Exercise details »
Write each entry out again exactly, with nothing omitted.

··· Dataset entries

| Crystal | Bandgap (eV) |
|---|---|
| Pb7Bi4Se13 | 0.29 |
| Pb3Sb8S15 | 1.6 |
| SrPbO3 | 1.76 |
| Ba2PbO4 | 1.7 |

Take the band gap of KNb3O8 to be 3.7 eV.

With a band gap of around 4.4 eV, PbCO3 is a wide-gap material.

With a band gap of about 4.0 eV, BaO is a wide-gap material.

ZnS0.7O0.3 is known to have a band gap of 3.1 eV.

Take the bandgap of Ba3GeTeS4 to be about 2.5 eV. Ba2GaSe4 is a semiconductor with a bandgap of approximately 1.63 eV.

······

Task solution »
| Crystal | Bandgap (eV) |
|---|---|
| Pb7Bi4Se13 | 0.29 |
| Pb3Sb8S15 | 1.6 |
| SrPbO3 | 1.76 |
| Ba2PbO4 | 1.7 |

Take the band gap of KNb3O8 to be 3.7 eV.

With a band gap of around 4.4 eV, PbCO3 is a wide-gap material.

With a band gap of about 4.0 eV, BaO is a wide-gap material.

ZnS0.7O0.3 is known to have a band gap of 3.1 eV.

Take the bandgap of Ba3GeTeS4 to be about 2.5 eV. Ba2GaSe4 is a semiconductor with a bandgap of approximately 1.63 eV.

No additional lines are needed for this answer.